1

Beginner question here.

What I'm trying to build: A program that takes data from a CSV and creates a calendar heat map from it. I am a language learner (language as in spanish, japanese, etc) and the data set I'm using is a CSV that shows how many hours I spent immersing in my target language per day. I want the individual values in the heat map to be the number of hours. Y axis will be days of the week, and x axis will be months.

What I have tried: I have tried many methods for the past two days (most of them using seaborn), that have all resulted in error-infested spaghetti code...

The method I'm using today is with calmap. Here is what I have so far:

import seaborn as sns
import matplotlib as plt
import numpy as np
from vega_datasets import data as vds
import calmap
import pandas as pd
import calplot


# importing CSV from google drive
df = pd.read_csv('ImmersionHours.csv', names=['Type', 'Name', 'Date', 'Time', 'Total Time'])

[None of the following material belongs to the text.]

added atoms. That with no reservoir has each cell at the potentials that favour it least, of those that the two crystals allow. A relaxation has settled once its forces are under 0.12 eV/Å and the next step promises under 0.03 eV, or once they are under 0.35 eV/Å and two steps have gained under 0.03 eV.", "check_against_measurements": {"summary": "This method failed its comparison with measurements on such contacts. Against published barriers of 12 compound contacts on Si and Ge, half of them sputtered nitrides and most with one reading, it was 0.30 eV off (root mean square). The difference between two contacts was 0.36 eV off, which is worse than the 0.26 eV of predicting none, and had the right sign in only 7 of 18 pairs that differ by 0.2 eV or more. Three of the nitrides, including the worst miss, had an amorphous layer at the interface, which the calculation lacks, but it fails without them too. SiGe and interface energies are unchecked. So these values are this method's, and aren't known to be a real contact's.", "properties": {}}, "notes": ["every interface is clean and at 0 K; the search lets the outer 3 to 4 Å of each crystal mix, which for a reactive metal can take up most or all of the contact, as that may be only 11 Å thick", "the search is short and can miss the lowest arrangement, and the barriers have no image lowering or band bending", "the k-mesh is shifted to leave out the zone's centre, so states at a band's very edge aren't sampled; a negative barrier means that the Fermi level lies in the band, and its size is rough", "VASP supplied the band edges' small steps from the k-mesh to the true extrema, and the spin–orbit shift"], "caution": "Some of these results are doubtful; see the notes after them.", "electron_barrier_eV": 0.57, "hole_barrier_eV": 0.55, "hse06_band_gap_eV": 1.12, "interface_energy_J_per_m2": -0.18, "interface_energy_with_no_reservoir_J_per_m2": 0.38, "values_are": "means over the cells", "cells_without_a_result": 0, "barrier_standard_error_eV": 0.08, "barrier_standard_error_is": "from the 0.14 eV by which such a contact's cells usually scatter", "chemical_potentials_against_the_elements_eV": {"Si": 0.0, "Y": -1.81, "Pd": -0.6}, "cells": [{"contact_face": "(100)", "contact_strains_percent": [5.0, -1.0], "area_angstrom2": 104.6, "formula": "Pd67Si126Y20", "electron_barrier_eV": 0.59, "hole_barrier_eV": 0.53, "interface_energy_J_per_m2": -0.02, "depth_of_the_deepest_atom_whose_bonding_differs_from_the_bulks_angstrom": 3.9, "k_mesh": [4, 2, 1], "largest_force_eV_per_angstrom": 0.109, "relaxation_settled": true, "thickest_mixed_layer_angstrom": 3.1, "contact_atoms": 87, "contact_atoms_over_3.6_angstrom_from_the_semiconductors": 37, "structure_from_the_learned_potential": {"lattice_angstrom": [[-7.693, 5.44, 0.0], [-3.846, -10.879, 0.0], [-2.865, -1.737, 37.916]], "species": ["Pd", "Pd", "Pd", "Pd", "Pd", "Pd", "Y", "Y", "Y", "Y", "Y", "Y", "Si", "Si", "Si", "Pd", "Si", "Si", "Si", "Pd", "Pd", "Pd", "Pd", "Pd", "Si", "Pd", "Pd", "Y", "Pd", "Pd", "Si", "Pd", "Si", "Pd", "Y", "Si", "Si", "Si", "Si", "Si", "Si", "Si", "Si", "Si", "Si", "Si", "Si", "Si", "Si", "Si", "Si", "Si", "Si", "Si", "Si", "Si", "Si", "Si", "Si", "Si", "Si", "Si", "Si", "Si", "Si", "Si", "Si", "Si", "Si", "Si", "Si", "Si", "Si", "Si", "Si", "Si", "Si", "Si", "Si", "Si", "Si", "Si", "Si", "Si", "Si", "Si", "Si", "Si", "Si", "Si", "Si", "Si", "Si", "Si", "Si", "Si", "Si", "Si", "Si", "Si", "Si", "Si", "Si", "Si", "Si", "Si", "Si", "Si", "Si", "Si", "Si", "Si", "Si", "Si", "Si", "Si", "Si", "Si", "Si", "Si", "Si", "Si", "Si", "Si", "Si", "Si", "Si", "Si", "Si", "Si", "Si", "Si", "Si", "Si", "Si", "Si", "Si", "Si", "Si", "Si", "Si", "Si", "Si", "Pd", "Si", "Pd", "Pd", "Si", "Pd", "Si", "Pd", "Pd", "Pd", "Pd", "Pd", "Pd", "Pd", "Pd", "Pd", "Si", "Si", "Si", "Si", "Si", "Si", "Y", "Y", "Y", "Y", "Pd", "Y", "Pd", "Pd", "Pd", "Y", "Pd", "Pd", "Pd", "Pd", "Pd", "Pd", "Pd", "Pd", "Pd", "Pd", "Pd", "Pd", "Pd", "Pd", "Y", "Y", "Y", "Y", "Y", "Y", "Pd", "Pd", "Pd", "Pd", "Pd", "Pd", "Pd", "Pd", "Pd", "Pd", "Pd", "Pd", "Pd", "Pd", "Pd", "Pd", "Pd", "Pd"], "cartesian_positions_angstrom": [[-3.335, 1.988, -15.606], [-1.414, -1.741, -15.502], [-5.217, -3.437, -15.346], [-7.196, 0.099, -15.468], [-3.308, -7.134, -15.598], [-9.092, -5.333, -15.416], [-2.397, -4.487, -15.39], [-4.267, -9.865, -15.397], [-6.244, 2.839, -15.35], [-6.151, -6.18, -15.195], [-4.253, -0.681, -15.148], [-8.199, -2.565, -15.086], [-6.277, -8.712, -13.497], [-1.419, -1.097, -13.259], [-3.96, -7.508, -13.371], [-8.031, 1.755, -13.312], [-5.537, -2.856, -13.061], [-6.759, -0.286, -13.152], [-9.796, -5.19, -13.169], [-3.09, -2.772, -13.091], [-8.382, -7.18, -13.163], [-4.719, -5.164, -12.664], [-7.45, -4.48, -12.938], [-4.489, -9.916, -12.361], [-5.78, 1.897, -11.983], [-9.766, -3.119, -11.999], [-4.632, -0.418, -12.129], [-1.946, -5.782, -11.917], [-7.086, 3.992, -11.781], [-7.082, -2.02, -11.407], [-6.69, -6.363, -11.557], [-3.302, 2.065, -11.366], [-1.291, -2.808, -11.334], [-4.606, -7.431, -10.982], [-3.948, -2.6, -10.342], [-3.785, 0.166, -9.7], [-9.604, -4.027, -9.788], [-5.814, 1.344, -9.639], [-7.538, -0.316, -9.678], [-11.439, -5.513, -9.81], [-5.562, -9.456, -9.65], [-7.764, -5.5, -9.606], [-1.778, -4.306, -9.465], [-4.124, -5.45, -9.718], [-6.151, -3.889, -9.58], [-3.81, -1.285, -7.716], [-5.798, 2.731, -7.731], [-7.683, 4.113, -7.777], [-5.716, -8.161, -7.685], [-9.619, -2.725, -7.774], [-7.7, -1.371, -7.611], [-7.68, -6.853, -7.694], [-1.893, -2.731, -7.69], [-3.843, -6.75, -7.726], [-5.764, -2.675, -7.608], [-5.749, -4.099, -5.749], [-5.778, 1.374, -5.796], [-1.936, -4.073, -5.749], [-5.745,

# deleting extraneous row of data
df.drop([0], inplace=True)

# making sure dates are in datetime format
df['Date'] = pd.to_datetime(df['Date'])

# setting the dates as the index
df.set_index('Date', inplace=True)


# the data is now formatted how I want


# creating a series for the heat map values
hm_values = pd.Series(df.Time)

# trying to create the heat map from the series (hm_values)
calmap.yearplot(data=hm_values, year=2021)

and here is a copy of the data set that I imported into Python (for reference) https://docs.google.com/spreadsheets/d/1owZv0NDLz7S4R5Spf-hzRDGMTCS1FVSMvi0WsZJenWE/edit?usp=sharing

Can someone tell me where I'm going wrong and why the heat map won't show? Thank you in advance for any advice/tips/corrections.

  • Does `df['Time']` contain the values you want to show? Are they numeric? Then `calmap.yearplot(df['Time'], year=2021)`. Probably the biggest problems is how you call `read_csv` and then remove the first row. You really need `read_csv` to directly skip that row. Otherwise, pandas can not set the correct types for each of the columns. You can try `df.info(verbose=True)` to check the type of all columns (dtype `object` for columns that are not meant to be strings hints at a problem). – JohanC May 14 '21 at 18:51

1 Answers1

0

The question is a bit old, but in case anyone is interested, I had the same problem and found that this notebook was very helpful to solve the issue: https://github.com/amandasolis/Fitbit/blob/master/FitbitSummaryPlots.ipynb

import numpy as np
import pandas as pd
import calmap

fulldf = pd.read_csv("./data.csv", index_col=0, header=None,names=['date','duration','frac'], parse_dates=['date'], usecols=['date','frac'], infer_datetime_format=True, dayfirst=True)
fulldf.index=pd.to_datetime(fulldf.index)
events = pd.Series(fulldf['frac'])
calmap.yearplot(events, year=2022) #the notebook linked above has a better but complex viz

first lines of data.csv (I plot frac, the 3rd column, not duration, but it should be similar):

03/11/2022,1,"0.0103"
08/11/2022,1,"0.0103"
15/11/2022,1,"0.0103"
rfs
  • 81
  • 5